- **WHAT YOU NEED TO DO**:
Use the forum thread about removing duplicates and substrings from an array of strings to answer these short questions.
(a) Which expression does Lionel say it should be, after misreading the question?
(b) Into what would Sebastian Hungerecker make the index?
(c) What would the array ["Bob", "John", "Bobby", "John"] become, according to the quoted message?

Segment Start: TEXT BLOCK

Oups: I misread the question.

It should be b.index(a) (I rejected the superstrings instead of the
substrings).

Lionel

Sebastian Hungerecker

11/26/2007 5:27:00 PM

0

Lionel Bouton wrote:
> arr.reject {|a| arr.any? {|b| b != a and a.index(b) } }

I'd make that index into include? because you don't really care about the
index here.


--
Jabber: sepp2k@jabber.org
ICQ: 205544826

yermej

11/26/2007 5:39:00 PM

0

On Nov 26, 11:20 am, Lionel Bouton <lionel-subscript...@bouton.name>
wrote:
> yermej wrote the following on 26.11.2007 18:15 :
>
>
>
> > On Nov 26, 9:15 am, Sam Larbi <sla...@gmail.com> wrote:
>
> >> Note: parts of this message were removed by the gateway to make it a legal Usenet post.
>
> >> I've got an array of strings, say like:
>
> >> ["Bob", "John", "Bobby", "John"]
>
> >> I want to remove duplicates and elements that are substrings of other
> >> elements. Therefore, the above array would become:
>
> >> ["John","Bobby"]
> > This should work:
>
> > arr = ["Bob", "John", "Bobby", "John"]
> > arr.uniq!

Segment End: TEXT BLOCK
Segment Start: SUPPLIED INFORMATION

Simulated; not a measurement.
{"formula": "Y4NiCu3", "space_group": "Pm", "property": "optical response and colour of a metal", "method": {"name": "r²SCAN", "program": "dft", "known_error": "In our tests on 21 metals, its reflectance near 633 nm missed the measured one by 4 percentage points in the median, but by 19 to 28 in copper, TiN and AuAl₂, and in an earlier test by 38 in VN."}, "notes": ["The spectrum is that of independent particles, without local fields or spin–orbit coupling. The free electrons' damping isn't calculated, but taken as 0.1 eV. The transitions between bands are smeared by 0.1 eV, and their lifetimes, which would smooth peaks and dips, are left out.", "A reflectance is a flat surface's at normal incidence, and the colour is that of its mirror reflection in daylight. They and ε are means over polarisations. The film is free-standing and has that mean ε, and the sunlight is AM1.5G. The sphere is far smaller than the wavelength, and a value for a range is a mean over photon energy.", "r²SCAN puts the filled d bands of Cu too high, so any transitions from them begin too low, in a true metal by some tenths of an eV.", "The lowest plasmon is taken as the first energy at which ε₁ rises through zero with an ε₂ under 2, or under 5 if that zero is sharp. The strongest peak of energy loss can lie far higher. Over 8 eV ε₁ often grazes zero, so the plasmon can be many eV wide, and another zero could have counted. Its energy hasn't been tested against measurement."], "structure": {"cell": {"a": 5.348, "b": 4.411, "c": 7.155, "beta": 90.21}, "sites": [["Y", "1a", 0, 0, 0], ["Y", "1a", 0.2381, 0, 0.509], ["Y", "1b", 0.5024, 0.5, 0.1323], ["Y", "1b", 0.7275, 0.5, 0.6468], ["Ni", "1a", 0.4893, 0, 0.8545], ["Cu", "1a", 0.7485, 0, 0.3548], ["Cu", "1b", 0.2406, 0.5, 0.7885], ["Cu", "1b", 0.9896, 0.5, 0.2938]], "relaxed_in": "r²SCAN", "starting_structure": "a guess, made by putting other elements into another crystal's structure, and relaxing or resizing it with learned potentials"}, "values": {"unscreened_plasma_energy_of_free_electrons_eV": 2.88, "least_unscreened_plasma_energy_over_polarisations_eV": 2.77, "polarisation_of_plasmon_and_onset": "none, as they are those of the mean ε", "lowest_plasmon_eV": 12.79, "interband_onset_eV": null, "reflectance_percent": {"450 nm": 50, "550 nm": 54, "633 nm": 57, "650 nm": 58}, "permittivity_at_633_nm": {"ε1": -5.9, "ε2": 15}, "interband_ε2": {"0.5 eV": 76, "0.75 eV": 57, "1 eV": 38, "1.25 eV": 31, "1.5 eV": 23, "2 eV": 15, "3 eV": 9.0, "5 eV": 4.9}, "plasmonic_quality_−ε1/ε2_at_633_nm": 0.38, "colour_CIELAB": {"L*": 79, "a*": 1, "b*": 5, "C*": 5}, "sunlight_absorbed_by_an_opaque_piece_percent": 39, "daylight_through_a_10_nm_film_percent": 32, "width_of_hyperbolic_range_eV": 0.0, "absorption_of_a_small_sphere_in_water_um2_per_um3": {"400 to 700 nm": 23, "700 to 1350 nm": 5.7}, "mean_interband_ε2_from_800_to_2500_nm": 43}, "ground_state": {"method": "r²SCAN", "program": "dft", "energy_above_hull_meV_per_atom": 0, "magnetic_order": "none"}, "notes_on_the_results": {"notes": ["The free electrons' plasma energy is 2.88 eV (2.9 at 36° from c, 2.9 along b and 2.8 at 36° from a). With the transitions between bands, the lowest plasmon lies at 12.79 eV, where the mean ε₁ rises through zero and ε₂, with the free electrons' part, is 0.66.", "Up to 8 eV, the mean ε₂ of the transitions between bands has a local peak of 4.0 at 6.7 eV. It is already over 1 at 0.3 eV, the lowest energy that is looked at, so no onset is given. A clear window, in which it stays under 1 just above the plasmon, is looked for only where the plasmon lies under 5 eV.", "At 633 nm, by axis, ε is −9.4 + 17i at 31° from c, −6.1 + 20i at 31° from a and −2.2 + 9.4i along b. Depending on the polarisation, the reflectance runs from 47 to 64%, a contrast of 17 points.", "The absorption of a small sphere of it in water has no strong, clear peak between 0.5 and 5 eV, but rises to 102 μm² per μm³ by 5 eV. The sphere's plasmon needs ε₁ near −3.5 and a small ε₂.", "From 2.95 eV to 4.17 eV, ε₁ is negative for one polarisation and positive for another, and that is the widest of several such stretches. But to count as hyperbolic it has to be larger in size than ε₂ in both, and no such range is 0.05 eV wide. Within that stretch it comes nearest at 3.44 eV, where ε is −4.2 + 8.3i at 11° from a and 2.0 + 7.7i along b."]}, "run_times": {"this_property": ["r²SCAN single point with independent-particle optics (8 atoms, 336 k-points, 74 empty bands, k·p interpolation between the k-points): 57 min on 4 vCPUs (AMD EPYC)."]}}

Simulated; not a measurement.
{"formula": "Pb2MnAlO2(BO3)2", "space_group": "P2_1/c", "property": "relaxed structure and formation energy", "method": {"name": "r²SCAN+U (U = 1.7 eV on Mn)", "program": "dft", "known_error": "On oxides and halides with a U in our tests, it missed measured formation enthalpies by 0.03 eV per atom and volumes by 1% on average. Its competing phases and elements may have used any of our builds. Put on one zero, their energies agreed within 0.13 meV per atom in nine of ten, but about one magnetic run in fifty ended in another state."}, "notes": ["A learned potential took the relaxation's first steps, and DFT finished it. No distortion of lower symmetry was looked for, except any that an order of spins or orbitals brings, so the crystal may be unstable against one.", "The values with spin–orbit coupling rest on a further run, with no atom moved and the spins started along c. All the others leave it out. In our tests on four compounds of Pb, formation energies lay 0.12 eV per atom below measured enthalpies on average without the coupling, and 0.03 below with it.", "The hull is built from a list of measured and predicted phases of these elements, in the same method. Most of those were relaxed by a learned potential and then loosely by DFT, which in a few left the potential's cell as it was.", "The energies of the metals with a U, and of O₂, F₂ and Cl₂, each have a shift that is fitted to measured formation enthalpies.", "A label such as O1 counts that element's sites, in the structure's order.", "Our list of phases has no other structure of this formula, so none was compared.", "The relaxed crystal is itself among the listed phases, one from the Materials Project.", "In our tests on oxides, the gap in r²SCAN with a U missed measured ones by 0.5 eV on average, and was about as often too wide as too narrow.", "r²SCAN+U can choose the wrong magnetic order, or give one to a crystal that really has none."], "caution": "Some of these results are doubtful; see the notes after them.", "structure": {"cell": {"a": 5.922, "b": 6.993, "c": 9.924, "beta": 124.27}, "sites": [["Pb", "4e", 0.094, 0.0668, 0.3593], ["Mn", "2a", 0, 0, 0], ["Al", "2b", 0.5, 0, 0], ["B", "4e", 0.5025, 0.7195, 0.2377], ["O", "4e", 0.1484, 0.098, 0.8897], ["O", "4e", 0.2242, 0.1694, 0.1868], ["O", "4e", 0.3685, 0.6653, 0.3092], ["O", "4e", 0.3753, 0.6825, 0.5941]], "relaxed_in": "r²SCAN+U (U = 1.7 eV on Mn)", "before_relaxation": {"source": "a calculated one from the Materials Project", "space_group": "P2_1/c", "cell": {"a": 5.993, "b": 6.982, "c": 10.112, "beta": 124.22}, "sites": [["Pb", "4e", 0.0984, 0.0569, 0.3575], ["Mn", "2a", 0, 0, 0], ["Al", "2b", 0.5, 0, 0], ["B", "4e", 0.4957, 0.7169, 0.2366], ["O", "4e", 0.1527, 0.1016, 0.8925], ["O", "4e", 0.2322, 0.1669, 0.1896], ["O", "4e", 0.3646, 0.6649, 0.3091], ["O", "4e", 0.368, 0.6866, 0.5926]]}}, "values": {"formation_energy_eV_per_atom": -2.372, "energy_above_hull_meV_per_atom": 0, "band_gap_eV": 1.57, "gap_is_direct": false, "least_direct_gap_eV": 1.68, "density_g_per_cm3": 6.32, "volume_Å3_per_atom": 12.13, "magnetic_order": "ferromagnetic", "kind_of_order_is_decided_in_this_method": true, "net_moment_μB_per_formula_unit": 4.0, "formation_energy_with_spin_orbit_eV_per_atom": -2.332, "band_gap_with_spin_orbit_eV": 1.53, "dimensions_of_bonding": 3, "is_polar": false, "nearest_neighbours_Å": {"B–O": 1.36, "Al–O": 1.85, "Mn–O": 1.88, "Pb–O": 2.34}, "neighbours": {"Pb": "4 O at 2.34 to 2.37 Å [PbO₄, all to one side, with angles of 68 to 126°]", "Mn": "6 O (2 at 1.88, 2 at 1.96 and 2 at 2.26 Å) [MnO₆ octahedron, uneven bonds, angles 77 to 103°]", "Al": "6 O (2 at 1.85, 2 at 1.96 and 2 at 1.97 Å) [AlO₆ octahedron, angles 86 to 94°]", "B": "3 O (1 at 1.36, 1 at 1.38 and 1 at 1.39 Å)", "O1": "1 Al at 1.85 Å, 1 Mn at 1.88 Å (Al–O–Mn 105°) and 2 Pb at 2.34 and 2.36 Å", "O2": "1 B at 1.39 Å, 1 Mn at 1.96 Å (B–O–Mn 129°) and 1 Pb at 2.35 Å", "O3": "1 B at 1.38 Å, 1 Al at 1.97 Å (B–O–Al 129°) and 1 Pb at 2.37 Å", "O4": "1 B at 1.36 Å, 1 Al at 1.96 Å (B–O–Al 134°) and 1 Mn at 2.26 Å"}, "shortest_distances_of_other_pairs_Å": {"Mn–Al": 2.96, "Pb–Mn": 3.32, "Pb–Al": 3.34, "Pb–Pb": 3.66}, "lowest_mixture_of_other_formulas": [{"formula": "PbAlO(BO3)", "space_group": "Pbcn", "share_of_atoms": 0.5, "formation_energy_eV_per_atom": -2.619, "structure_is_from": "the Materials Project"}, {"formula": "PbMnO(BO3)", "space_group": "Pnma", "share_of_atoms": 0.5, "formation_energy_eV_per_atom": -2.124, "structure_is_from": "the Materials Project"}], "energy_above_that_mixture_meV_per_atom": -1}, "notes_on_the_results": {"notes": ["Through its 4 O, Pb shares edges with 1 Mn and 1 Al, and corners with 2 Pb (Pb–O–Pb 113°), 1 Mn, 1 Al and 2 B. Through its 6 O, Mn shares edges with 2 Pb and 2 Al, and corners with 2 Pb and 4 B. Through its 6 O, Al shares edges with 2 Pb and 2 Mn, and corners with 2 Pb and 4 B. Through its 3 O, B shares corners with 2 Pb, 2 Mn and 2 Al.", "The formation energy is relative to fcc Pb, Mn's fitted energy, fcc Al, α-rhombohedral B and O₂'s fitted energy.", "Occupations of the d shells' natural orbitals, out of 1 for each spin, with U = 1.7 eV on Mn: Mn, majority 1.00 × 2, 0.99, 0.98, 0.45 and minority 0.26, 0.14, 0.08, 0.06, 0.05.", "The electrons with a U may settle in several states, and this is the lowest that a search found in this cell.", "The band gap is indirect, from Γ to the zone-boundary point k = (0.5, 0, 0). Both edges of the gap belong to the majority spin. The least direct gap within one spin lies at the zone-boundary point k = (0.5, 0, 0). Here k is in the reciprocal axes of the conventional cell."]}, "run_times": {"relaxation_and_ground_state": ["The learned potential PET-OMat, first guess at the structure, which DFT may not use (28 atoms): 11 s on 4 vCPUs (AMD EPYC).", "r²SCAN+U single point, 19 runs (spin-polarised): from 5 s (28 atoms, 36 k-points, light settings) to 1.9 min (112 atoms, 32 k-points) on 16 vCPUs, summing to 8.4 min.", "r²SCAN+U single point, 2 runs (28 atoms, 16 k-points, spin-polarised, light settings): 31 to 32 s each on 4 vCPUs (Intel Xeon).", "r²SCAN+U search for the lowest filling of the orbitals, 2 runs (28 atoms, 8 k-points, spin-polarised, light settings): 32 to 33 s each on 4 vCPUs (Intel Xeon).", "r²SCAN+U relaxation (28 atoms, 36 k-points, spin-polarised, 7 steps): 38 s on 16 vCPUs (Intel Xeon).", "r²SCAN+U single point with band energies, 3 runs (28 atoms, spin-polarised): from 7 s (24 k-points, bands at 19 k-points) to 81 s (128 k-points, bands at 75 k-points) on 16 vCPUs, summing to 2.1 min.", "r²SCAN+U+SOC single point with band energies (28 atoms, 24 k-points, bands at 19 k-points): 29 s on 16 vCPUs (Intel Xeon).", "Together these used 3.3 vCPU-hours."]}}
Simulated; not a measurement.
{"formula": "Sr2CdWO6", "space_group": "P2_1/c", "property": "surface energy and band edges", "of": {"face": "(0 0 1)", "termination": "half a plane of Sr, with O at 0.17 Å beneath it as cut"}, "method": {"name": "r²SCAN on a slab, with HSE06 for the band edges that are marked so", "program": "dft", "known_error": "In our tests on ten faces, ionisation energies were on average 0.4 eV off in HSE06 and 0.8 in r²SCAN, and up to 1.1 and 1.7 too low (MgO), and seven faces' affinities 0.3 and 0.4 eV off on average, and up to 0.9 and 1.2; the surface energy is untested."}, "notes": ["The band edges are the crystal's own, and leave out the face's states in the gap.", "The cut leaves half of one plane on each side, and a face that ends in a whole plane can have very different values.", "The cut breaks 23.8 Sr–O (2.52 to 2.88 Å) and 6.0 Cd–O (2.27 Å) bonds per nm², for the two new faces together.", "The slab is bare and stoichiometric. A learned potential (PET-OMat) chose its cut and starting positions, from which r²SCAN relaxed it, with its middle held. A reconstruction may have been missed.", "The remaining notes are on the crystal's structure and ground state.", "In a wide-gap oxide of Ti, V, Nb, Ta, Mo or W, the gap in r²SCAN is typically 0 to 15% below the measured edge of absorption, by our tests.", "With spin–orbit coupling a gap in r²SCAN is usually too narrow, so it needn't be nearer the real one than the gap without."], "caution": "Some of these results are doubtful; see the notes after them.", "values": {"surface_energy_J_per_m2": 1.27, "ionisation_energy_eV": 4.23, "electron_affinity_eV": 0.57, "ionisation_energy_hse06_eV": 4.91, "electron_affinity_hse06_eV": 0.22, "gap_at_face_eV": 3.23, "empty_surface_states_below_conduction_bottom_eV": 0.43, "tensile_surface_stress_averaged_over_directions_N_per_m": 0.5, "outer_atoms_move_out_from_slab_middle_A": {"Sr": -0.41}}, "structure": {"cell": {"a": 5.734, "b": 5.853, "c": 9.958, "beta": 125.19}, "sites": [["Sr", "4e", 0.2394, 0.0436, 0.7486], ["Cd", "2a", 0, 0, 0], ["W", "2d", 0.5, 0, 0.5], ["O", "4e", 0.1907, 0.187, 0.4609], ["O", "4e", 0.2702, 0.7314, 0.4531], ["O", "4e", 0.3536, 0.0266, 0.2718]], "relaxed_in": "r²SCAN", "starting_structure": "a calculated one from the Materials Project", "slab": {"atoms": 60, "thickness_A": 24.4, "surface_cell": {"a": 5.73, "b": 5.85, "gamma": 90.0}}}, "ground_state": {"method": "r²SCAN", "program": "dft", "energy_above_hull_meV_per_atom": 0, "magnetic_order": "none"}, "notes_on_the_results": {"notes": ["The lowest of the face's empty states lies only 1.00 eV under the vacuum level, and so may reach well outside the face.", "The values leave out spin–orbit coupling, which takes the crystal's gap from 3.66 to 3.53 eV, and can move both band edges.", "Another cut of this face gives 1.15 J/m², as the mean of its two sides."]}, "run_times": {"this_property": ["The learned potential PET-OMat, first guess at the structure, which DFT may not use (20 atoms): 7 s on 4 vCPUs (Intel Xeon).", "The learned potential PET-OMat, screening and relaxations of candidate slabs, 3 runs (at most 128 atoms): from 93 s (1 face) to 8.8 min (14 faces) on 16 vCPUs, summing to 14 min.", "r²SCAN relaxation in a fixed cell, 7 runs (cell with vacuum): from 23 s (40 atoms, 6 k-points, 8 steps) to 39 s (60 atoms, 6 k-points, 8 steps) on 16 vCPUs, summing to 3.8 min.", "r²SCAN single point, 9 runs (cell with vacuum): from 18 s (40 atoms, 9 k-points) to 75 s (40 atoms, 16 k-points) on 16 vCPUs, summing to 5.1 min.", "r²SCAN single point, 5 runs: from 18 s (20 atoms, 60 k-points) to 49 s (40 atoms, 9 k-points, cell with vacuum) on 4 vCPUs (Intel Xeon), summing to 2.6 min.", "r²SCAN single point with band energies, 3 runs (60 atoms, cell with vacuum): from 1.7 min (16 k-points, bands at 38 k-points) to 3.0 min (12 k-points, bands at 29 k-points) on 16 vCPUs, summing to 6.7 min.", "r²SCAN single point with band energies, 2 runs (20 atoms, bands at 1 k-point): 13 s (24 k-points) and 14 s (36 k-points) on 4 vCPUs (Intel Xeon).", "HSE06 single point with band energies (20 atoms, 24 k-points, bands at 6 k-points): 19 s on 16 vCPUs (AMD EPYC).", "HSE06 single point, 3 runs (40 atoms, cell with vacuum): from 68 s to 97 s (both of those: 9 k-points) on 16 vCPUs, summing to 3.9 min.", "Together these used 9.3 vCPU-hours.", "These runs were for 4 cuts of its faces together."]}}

Segment End: SUPPLIED INFORMATION

- **RESPONSE FOR THIS EXERCISE**:
(a) b.index(a)
(b) include?
(c) ["John","Bobby"]